══ Document segment

While members of the post-1971 NIC publicly embraced Gandhi and his principle of non-violent resistance (satyagraha) on every possible occasion, they did not openly criticise the activities of Umkhonto we Sizwe (MK), the armed wing of the ANC. When it was put to Jerry Coovadia that there appeared to be a contradiction between some activists’ involvement in MK and the organisation's public endorsement of Gandhi, he responded:

We saw the armed wing of the ANC. We saw how things were going in the country. We saw the fights between the cops and all of us. We saw the violence of the struggle. To us, to think of satyagraha in that context just didn't seem right. Gandhi was fine for India … but we were looking at Cuba, looking at Vietnam, looking at all those struggles and there comes Gandhi and he didn't sound right for us.

════

§ **Exercise goal**
According to the passage on the NIC and Gandhi, what was Umkhonto we Sizwe (MK)?

══ Dataset section

4.389, 28.533], ["Pd", 15.315, 4.389, 28.533], ["Pd", 11.965, 10.049, 28.533], ["Pd", 18.425, 10.049, 28.533], ["Mo", 1.381, 0.863, 15.442], ["Mo", 14.553, 3.49, 15.462], ["Mo", 14.755, 6.156, 15.502], ["Mo", 15.038, 8.877, 15.315], ["Mo", 9.14, 0.331, 15.387], ["Mo", 9.284, 2.997, 15.355], ["Mo", 9.47, 5.663, 15.327], ["Mo", 9.847, 8.392, 15.39], ["Mo", 10.048, 11.099, 15.384], ["Mo", 4.168, 2.467, 15.624], ["Mo", 4.306, 5.167, 15.551], ["Mo", 4.597, 7.797, 15.445], ["Mo", 17.81, 10.526, 15.377], ["Mo", 11.817, 1.866, 15.374], ["Mo", 12.08, 4.549, 15.486], ["Mo", 12.252, 7.276, 15.365], ["Mo", 12.474, 9.966, 15.379], ["Mo", 6.616, 1.323, 15.607], ["Mo", 6.83, 4.031, 15.651], ["Mo", 7.059, 6.761, 15.39], ["Mo", 7.35, 9.385, 15.448], ["Mo", 2.74, 1.64, 13.236], ["Mo", 2.989, 4.306, 13.266], ["Mo", 16.163, 6.984, 13.226], ["Mo", 16.409, 9.697, 13.19], ["Mo", 10.432, 1.084, 13.175], ["Mo", 10.689, 3.78, 13.193], ["Mo", 10.938, 6.461, 13.19], ["Mo", 11.182, 9.187, 13.171], ["Mo", 5.21, 0.578, 13.251], ["Mo", 5.467, 3.238, 13.341], ["Mo", 5.723, 5.922, 13.243], ["Mo", 5.972, 8.62, 13.209], ["Mo", 0.01, -0.005, 13.207], ["Mo", 13.179, 2.697, 13.214], ["Mo", 13.43, 5.377, 13.23], ["Mo", 13.669, 8.073, 13.19], ["Mo", 13.908, 10.805, 13.234], ["Mo", 7.931, 2.178, 13.249], ["Mo", 8.176, 4.855, 13.207], ["Mo", 8.455, 7.556, 13.182], ["Mo", 8.692, 10.253, 13.211], ["Mo", 4.098, 2.435, 10.996], ["Mo", 4.355, 5.106, 11.002], ["Mo", 4.6, 7.803, 10.982], ["Mo", 17.777, 10.512, 10.966], ["Mo", 11.804, 1.886, 10.975], ["Mo", 12.06, 4.577, 10.978], ["Mo", 12.303, 7.272, 10.968], ["Mo", 12.547, 9.985, 10.984], ["Mo", 6.575, 1.362, 11.0], ["Mo", 6.828, 4.044, 10.991], ["Mo", 7.081, 6.737, 10.976], ["Mo", 7.333, 9.432, 10.97], ["Mo", 1.372, 0.814, 10.978], ["Mo", 14.54, 3.503, 10.984], ["Mo", 14.794, 6.187, 10.989], ["Mo", 15.038, 8.894, 10.976], ["Mo", 9.061, 0.276, 10.982], ["Mo", 9.312, 2.968, 10.97], ["Mo", 9.564, 5.658, 10.965], ["Mo", 9.817, 8.359, 10.975], ["Mo", 10.067, 11.066, 10.972], ["Si", 4.864, 4.257, 17.893], ["Si", 10.812, 6.116, 17.314], ["Si", 8.959, 10.009, 17.498], ["Si", 13.589, 8.306, 17.275], ["Pd", 8.551, 1.939, 17.728], ["Pd", 13.156, 2.679, 17.672], ["Pd", 8.608, 7.495, 17.616], ["Pd", 15.793, 7.425, 17.792], ["Pd", 2.82, 1.286, 17.828], ["Pd", 10.952, 0.725, 17.811], ["Pd", 5.412, 8.783, 17.774], ["Pd", 13.162, 6.047, 17.794], ["Pd", 8.802, 4.673, 17.876], ["Pd", 2.506, 4.418, 17.875], ["Pd", 14.08, 10.589, 17.509], ["Pd", 6.739, 11.033, 17.573], ["Si", 4.979, 0.737, 19.919], ["Si", 11.567, 0.621, 20.114], ["Si", 8.013, 6.327, 19.74], ["Si", 14.641, 6.206, 19.868], ["Si", 8.165, 2.55, 20.055], ["Si", 1.684, 2.607, 19.739], ["Si", 11.3, 8.209, 20.388], ["Si", 4.934, 8.1, 20.029], ["Pd", 7.352, 0.327, 19.855], ["Pd", 1.018, 0.355, 20.042], ["Pd", 10.514, 6.035, 19.727], ["Pd",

════

§ **Final answer**
The armed wing of the ANC.